> TASKS TO COMPLETE:
a: What does the text on knitting and a vacation say about these points?
(i) When did Antonia start knitting?
(ii) In which country were the blue skeins dyed?
(iii) How many hours of vacation time is the writer allowed to accumulate?
b: In the text on knitting and a vacation, which pieces of clothing is the writer making or planning to make? Name them all.
═════ TEXT SEGMENT
But! I am using it. Really, I am. See that knitted thing at the top? That's a scarf. I'm using another of the off-white skeins at the bottom for it. And then I'm doing a hat and mittens in the same yarn. I got the hat pattern from Antonia of Whoopee. She started knitting after her daughter was born a couple years back, and after making a bunch of things for other people, she decided to make a hat for herself. Not liking most of the patterns she saw, she decided to make one up. I'm in awe. She's a relatively new knitter and she's already designing her own things.

The pattern is on Flick'r, accompanying a photo of Antonia modeling the hat.

I'm also going to learn how to make socks, using the long skinny red skein. And there's a hooded scarf in the works for that bumpy red stuff in the lower left corner.

Okay, the blue skeins are an extravagance. They are so soft! I couldn't let go of them once I picked them up--a combo of wool, alpca, and silk, hand dyed in Chile. Yummy. I am very glad the little shop I went to is as difficult for me to get to as it is. If it were easier, I'd be broke.

That other stuff? That's viscose. I bought it as part of a kit, and now that I've read the instructions, I think I'm going to do something else with the yarn. The instructions are very vague. Maybe I'll do it. We'll see.

Sunday, October 12, 2008

Ambush Vacay

I'm on vacation. I didn't tell anyone (outside of my coworkers, who kinda need to know why my cubicle will be empty for a solid week) that I was taking it, as I didn't want to have to make plans. Selfish, I know. But you know what? Don't care. Again, selfish. Again, don't care.

I sort of had to take it, actually. I earn 16 hours of vacation time a month, and am allowed to accumulate up to 240 hours. After that, I won't earn any more until I use some. It adds up fast. I was getting rather close to the upper limit, so I decided it was time for some time off.

Friday afternoon Cheryl, a friend of mine from college, called me at work to let me know she was going to be in town Saturday. She's a substitute teacher in the Wilkes-Barre-Scranton area during most of the year, but on weekends and in the summer she travels around doing demonstrations for a company that specializes in foods for dogs and cats on a raw diet.
══════════
═════ DATA LISTING
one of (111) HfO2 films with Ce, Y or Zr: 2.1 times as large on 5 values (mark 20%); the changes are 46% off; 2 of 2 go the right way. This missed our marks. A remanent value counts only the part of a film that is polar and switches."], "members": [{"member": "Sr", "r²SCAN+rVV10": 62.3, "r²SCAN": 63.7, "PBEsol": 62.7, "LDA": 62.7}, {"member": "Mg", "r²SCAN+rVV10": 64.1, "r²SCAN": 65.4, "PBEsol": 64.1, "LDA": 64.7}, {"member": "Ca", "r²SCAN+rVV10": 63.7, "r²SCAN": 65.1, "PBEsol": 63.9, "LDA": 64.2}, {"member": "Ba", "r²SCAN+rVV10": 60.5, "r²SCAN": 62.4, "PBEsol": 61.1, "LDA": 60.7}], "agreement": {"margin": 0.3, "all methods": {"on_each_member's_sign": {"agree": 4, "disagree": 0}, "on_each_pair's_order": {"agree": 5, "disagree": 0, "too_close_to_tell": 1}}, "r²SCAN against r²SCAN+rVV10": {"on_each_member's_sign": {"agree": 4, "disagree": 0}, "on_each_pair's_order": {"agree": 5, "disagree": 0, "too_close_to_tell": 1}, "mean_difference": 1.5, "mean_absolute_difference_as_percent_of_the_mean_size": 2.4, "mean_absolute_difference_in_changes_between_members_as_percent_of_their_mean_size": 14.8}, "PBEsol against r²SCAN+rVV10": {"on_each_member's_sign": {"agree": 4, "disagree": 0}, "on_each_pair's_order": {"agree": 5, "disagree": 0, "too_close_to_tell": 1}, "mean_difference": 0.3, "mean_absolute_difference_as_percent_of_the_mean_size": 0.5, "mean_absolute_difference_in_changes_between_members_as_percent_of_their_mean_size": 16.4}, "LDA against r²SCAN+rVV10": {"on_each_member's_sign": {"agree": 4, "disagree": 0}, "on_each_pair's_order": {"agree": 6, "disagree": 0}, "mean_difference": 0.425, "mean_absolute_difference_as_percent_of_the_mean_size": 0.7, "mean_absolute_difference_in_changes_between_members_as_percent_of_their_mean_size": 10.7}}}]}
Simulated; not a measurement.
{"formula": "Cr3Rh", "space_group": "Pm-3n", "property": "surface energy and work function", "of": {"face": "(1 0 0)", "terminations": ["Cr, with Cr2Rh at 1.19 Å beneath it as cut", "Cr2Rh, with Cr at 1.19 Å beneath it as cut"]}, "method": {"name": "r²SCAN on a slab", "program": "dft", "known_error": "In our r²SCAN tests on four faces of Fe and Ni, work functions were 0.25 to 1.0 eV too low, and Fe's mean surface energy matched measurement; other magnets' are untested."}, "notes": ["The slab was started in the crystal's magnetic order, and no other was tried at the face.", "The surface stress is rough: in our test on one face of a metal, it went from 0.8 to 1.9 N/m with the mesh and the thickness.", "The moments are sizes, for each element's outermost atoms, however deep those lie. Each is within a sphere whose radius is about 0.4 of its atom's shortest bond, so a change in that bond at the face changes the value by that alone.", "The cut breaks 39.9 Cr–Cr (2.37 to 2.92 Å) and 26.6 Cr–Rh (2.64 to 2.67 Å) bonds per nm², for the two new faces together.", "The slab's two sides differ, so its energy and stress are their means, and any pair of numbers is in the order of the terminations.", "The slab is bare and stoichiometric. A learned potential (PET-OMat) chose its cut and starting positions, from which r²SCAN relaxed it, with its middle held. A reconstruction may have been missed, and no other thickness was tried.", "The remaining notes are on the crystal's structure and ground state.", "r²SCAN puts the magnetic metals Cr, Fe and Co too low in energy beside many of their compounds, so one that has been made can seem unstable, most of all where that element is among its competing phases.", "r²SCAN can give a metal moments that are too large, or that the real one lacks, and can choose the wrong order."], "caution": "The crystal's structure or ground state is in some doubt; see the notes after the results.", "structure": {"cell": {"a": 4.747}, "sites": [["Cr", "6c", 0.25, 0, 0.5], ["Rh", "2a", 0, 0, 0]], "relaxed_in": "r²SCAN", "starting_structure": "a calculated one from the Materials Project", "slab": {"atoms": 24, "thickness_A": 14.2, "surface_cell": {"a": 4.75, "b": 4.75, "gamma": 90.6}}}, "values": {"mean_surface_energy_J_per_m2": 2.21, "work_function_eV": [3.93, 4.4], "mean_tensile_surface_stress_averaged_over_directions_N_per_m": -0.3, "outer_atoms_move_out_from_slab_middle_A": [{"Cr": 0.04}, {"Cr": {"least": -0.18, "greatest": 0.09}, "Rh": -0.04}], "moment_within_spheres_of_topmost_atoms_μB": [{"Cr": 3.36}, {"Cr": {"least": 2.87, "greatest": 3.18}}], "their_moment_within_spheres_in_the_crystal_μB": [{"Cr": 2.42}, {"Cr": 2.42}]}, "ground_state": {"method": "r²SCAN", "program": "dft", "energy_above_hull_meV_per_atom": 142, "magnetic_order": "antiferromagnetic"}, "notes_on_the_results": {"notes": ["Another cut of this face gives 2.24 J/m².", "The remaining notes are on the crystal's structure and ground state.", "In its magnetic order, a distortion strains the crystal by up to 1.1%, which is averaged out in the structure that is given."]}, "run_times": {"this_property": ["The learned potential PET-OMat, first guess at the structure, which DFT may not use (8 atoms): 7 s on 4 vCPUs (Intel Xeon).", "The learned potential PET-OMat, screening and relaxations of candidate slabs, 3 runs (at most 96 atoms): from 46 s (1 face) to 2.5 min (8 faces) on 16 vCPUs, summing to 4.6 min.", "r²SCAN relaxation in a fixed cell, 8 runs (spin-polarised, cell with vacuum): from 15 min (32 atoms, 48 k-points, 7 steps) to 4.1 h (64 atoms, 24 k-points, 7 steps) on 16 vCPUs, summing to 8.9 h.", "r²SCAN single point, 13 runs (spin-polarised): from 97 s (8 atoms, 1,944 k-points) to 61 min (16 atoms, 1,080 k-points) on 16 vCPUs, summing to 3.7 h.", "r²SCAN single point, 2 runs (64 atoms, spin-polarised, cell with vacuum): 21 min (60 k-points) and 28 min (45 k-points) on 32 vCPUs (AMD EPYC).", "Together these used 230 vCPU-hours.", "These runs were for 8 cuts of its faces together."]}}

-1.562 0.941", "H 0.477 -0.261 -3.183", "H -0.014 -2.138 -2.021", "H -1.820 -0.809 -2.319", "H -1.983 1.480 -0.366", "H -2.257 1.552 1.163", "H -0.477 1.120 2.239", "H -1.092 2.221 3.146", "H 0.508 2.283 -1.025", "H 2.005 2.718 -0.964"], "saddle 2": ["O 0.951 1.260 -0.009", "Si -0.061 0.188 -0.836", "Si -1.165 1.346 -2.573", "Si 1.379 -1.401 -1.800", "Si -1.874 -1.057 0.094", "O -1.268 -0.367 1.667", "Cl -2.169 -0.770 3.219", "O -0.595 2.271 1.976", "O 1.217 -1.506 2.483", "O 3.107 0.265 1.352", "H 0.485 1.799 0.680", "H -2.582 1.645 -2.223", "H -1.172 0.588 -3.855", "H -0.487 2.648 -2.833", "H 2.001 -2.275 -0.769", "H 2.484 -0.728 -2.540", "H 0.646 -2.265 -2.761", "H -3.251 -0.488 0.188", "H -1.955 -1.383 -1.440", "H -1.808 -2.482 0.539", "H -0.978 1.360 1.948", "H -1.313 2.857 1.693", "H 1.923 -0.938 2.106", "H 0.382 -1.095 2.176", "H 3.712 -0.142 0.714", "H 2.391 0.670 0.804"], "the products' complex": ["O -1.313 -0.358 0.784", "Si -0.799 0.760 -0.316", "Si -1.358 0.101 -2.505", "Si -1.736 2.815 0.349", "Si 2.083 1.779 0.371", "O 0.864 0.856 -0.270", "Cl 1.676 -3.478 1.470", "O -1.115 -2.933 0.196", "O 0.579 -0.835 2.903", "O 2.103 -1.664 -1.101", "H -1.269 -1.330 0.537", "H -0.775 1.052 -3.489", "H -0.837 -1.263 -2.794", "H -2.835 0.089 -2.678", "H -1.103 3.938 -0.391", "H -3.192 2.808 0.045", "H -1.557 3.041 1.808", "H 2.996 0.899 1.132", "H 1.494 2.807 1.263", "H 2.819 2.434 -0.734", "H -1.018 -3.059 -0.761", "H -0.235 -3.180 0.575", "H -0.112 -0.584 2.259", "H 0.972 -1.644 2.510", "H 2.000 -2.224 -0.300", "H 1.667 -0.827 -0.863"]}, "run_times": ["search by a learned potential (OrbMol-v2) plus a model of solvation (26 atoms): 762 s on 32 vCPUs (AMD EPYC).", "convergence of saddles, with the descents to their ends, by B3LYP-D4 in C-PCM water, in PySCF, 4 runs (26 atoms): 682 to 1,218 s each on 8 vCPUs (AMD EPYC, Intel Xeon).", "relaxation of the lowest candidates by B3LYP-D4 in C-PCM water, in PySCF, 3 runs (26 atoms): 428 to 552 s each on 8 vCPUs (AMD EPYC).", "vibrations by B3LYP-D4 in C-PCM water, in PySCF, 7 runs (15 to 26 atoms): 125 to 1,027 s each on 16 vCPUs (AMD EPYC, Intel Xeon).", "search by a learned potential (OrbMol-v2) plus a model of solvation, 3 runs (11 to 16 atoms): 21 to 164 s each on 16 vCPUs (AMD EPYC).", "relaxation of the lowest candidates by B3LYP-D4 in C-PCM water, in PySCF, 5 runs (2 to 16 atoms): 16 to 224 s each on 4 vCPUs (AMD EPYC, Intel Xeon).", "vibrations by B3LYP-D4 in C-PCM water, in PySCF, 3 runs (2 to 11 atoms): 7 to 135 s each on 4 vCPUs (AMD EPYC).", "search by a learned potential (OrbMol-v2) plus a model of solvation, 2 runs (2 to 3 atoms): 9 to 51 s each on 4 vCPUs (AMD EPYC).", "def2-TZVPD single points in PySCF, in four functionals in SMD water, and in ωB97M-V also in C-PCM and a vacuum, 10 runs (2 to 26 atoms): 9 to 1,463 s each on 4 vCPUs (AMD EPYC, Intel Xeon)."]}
══════════
═════ DATA LISTING
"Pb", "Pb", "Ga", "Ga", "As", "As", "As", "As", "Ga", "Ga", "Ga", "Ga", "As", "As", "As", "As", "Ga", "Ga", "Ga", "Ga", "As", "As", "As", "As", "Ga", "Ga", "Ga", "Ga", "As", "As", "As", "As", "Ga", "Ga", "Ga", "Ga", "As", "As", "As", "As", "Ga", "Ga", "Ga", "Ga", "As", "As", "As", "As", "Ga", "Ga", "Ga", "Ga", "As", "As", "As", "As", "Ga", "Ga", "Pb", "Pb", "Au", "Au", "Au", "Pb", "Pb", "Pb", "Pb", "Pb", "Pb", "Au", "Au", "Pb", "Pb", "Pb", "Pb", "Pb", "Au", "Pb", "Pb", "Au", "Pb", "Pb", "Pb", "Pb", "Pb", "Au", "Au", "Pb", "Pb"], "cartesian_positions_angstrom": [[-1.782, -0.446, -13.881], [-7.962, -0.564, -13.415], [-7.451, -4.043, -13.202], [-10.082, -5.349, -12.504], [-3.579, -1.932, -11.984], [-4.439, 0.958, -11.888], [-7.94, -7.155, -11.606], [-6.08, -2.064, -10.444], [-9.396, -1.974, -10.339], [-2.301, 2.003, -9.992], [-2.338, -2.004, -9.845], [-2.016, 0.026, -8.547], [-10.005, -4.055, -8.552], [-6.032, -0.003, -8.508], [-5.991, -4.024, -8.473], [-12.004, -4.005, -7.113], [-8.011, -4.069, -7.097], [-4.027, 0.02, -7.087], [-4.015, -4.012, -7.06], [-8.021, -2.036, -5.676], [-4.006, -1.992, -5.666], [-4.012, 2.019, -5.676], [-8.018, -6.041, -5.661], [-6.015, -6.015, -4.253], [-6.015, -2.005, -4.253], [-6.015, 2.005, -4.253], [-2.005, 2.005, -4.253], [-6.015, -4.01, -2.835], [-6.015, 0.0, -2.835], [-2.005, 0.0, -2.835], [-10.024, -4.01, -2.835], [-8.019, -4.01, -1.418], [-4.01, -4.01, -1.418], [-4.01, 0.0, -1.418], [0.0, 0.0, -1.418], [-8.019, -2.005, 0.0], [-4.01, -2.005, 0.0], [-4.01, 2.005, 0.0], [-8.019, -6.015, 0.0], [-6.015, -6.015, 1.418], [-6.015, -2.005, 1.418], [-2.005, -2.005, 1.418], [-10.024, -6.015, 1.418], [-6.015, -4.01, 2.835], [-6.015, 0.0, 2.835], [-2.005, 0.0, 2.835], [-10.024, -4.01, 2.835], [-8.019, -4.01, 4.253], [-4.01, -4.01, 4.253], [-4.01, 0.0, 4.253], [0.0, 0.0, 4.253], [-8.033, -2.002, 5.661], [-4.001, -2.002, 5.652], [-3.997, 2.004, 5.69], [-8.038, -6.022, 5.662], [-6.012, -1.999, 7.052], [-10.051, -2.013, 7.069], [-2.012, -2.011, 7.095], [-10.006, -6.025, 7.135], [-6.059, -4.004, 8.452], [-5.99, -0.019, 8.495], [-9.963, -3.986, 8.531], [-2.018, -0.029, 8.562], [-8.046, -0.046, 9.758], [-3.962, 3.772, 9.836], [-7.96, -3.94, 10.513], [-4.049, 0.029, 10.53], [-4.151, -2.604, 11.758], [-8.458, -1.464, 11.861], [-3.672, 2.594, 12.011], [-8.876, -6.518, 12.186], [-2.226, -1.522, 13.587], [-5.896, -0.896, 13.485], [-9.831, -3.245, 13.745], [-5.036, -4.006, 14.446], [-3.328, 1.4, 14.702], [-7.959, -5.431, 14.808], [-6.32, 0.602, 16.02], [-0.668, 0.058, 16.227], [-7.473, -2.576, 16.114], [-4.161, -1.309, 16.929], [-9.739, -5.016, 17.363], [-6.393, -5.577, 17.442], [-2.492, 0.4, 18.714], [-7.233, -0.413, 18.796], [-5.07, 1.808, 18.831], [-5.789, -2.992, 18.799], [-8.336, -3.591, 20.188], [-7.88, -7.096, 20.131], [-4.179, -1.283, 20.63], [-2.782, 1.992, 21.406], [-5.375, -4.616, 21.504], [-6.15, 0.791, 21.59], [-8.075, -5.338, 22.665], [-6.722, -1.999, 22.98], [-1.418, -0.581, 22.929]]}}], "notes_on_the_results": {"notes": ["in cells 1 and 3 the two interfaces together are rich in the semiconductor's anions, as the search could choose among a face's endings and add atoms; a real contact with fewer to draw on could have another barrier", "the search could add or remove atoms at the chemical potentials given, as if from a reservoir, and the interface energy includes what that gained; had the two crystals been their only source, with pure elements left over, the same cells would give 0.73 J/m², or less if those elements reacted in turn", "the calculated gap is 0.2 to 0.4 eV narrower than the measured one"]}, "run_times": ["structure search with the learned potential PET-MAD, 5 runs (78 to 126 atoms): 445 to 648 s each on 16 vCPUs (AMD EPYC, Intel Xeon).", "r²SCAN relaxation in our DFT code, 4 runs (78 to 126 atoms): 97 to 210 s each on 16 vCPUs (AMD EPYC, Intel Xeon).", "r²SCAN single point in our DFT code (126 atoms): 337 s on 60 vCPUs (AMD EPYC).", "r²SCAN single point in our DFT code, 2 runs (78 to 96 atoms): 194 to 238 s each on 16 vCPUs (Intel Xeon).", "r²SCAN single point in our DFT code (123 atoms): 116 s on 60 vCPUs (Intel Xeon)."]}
══════════
═════ DATA LISTING
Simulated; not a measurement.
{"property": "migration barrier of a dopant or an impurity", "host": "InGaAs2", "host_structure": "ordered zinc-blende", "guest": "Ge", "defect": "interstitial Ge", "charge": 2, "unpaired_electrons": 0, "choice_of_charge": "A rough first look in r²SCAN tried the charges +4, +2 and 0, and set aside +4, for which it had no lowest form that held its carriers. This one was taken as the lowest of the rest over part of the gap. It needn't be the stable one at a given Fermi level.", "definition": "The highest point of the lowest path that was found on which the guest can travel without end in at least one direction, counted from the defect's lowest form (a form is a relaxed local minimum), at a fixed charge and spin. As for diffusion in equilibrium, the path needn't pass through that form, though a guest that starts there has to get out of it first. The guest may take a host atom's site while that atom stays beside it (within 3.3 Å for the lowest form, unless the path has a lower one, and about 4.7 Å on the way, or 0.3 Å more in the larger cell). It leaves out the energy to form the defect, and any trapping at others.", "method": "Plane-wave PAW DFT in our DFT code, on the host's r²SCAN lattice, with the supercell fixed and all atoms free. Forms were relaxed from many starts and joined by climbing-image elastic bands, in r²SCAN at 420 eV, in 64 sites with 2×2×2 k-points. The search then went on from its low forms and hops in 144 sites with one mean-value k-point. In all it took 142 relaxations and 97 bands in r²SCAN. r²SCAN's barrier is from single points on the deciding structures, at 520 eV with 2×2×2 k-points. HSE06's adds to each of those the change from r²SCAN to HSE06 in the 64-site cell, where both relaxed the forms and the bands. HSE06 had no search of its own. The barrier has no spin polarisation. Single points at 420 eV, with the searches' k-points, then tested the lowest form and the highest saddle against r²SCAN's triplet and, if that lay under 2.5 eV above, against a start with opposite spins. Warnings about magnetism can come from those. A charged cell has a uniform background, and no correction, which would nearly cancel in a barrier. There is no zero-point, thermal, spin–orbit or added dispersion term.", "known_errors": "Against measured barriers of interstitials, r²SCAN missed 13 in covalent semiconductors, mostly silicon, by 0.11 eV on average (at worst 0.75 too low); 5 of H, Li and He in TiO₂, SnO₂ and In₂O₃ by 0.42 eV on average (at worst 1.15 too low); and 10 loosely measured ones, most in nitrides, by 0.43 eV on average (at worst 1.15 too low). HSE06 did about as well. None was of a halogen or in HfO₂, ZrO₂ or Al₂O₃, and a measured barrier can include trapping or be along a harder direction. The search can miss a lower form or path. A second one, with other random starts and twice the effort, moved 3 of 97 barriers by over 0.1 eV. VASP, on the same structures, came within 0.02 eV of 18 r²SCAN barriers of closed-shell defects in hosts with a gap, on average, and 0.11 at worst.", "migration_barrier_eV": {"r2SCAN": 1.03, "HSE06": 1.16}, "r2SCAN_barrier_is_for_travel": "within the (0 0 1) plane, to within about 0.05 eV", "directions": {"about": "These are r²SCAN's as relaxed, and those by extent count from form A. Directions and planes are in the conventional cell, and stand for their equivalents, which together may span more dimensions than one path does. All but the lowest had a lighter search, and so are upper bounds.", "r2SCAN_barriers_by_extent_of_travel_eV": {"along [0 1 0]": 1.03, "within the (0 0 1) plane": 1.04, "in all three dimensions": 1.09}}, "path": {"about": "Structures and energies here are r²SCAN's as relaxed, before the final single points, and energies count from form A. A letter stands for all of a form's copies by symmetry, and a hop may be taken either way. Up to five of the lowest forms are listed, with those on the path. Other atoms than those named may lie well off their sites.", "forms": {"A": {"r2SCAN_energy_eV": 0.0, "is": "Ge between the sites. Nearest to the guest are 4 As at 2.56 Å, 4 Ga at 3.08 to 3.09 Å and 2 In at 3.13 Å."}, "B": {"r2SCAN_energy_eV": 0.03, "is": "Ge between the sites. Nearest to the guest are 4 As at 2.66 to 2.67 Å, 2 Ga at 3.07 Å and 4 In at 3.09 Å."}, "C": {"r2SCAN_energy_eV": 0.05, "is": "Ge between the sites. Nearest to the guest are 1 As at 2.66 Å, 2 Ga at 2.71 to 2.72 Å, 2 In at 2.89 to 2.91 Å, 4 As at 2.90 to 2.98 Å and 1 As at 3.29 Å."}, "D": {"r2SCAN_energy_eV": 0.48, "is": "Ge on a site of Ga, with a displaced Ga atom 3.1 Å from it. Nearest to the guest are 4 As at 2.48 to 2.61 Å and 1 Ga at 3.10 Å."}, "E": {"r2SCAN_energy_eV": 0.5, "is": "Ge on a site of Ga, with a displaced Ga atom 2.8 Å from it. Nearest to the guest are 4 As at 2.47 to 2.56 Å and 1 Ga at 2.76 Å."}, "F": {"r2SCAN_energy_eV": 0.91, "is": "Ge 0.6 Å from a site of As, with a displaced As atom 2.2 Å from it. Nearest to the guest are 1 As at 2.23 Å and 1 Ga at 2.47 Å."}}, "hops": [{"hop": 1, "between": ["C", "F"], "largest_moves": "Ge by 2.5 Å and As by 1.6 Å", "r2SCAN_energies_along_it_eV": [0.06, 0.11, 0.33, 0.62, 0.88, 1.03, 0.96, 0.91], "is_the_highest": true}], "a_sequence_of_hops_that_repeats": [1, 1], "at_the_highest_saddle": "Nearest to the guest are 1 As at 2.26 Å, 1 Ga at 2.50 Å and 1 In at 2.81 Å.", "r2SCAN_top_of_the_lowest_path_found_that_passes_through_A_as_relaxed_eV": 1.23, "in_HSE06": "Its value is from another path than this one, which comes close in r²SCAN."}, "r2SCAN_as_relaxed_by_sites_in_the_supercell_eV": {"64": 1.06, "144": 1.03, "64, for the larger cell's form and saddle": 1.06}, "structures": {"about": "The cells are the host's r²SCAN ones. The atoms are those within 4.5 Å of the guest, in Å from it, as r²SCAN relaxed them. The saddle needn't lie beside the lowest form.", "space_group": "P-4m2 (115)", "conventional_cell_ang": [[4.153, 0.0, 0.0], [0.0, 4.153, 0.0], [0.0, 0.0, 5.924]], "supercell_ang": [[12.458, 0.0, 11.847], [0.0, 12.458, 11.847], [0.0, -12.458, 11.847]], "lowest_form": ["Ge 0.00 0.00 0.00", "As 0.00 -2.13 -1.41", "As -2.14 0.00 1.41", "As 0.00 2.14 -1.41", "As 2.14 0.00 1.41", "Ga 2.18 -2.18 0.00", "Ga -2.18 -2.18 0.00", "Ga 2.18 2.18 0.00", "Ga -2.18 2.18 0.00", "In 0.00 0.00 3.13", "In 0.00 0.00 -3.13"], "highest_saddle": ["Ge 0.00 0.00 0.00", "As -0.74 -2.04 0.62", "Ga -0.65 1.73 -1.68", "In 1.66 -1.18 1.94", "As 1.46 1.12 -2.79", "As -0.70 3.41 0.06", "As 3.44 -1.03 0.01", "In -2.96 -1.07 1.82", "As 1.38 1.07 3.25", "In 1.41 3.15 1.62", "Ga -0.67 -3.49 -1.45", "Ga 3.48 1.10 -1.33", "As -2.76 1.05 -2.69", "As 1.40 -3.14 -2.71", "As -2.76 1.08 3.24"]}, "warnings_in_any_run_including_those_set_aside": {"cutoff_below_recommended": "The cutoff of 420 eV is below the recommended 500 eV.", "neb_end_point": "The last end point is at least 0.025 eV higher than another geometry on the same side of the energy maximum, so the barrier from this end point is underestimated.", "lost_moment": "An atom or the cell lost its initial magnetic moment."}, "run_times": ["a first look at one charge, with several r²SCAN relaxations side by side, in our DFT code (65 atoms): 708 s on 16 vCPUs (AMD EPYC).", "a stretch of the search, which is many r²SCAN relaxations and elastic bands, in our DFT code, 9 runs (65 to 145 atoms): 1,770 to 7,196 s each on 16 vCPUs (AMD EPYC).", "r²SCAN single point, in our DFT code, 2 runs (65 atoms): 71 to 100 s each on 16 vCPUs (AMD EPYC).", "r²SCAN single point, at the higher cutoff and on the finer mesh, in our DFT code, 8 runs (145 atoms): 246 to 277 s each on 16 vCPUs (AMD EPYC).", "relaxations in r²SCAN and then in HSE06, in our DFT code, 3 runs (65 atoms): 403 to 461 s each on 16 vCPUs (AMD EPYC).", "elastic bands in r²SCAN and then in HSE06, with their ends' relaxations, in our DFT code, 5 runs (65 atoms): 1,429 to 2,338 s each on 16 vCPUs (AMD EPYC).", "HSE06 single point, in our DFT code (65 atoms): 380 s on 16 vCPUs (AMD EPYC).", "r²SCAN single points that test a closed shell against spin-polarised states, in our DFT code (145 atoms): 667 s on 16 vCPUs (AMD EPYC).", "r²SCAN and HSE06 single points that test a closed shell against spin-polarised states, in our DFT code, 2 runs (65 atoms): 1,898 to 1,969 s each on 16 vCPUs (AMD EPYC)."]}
══════════
> ANSWERS FOR THE EXERCISE:
a:
(i) After her daughter was born, a couple of years back.
(ii) Chile.
(iii) Up to 240 hours.

b: A scarf, a hat, mittens, socks, and a hooded scarf.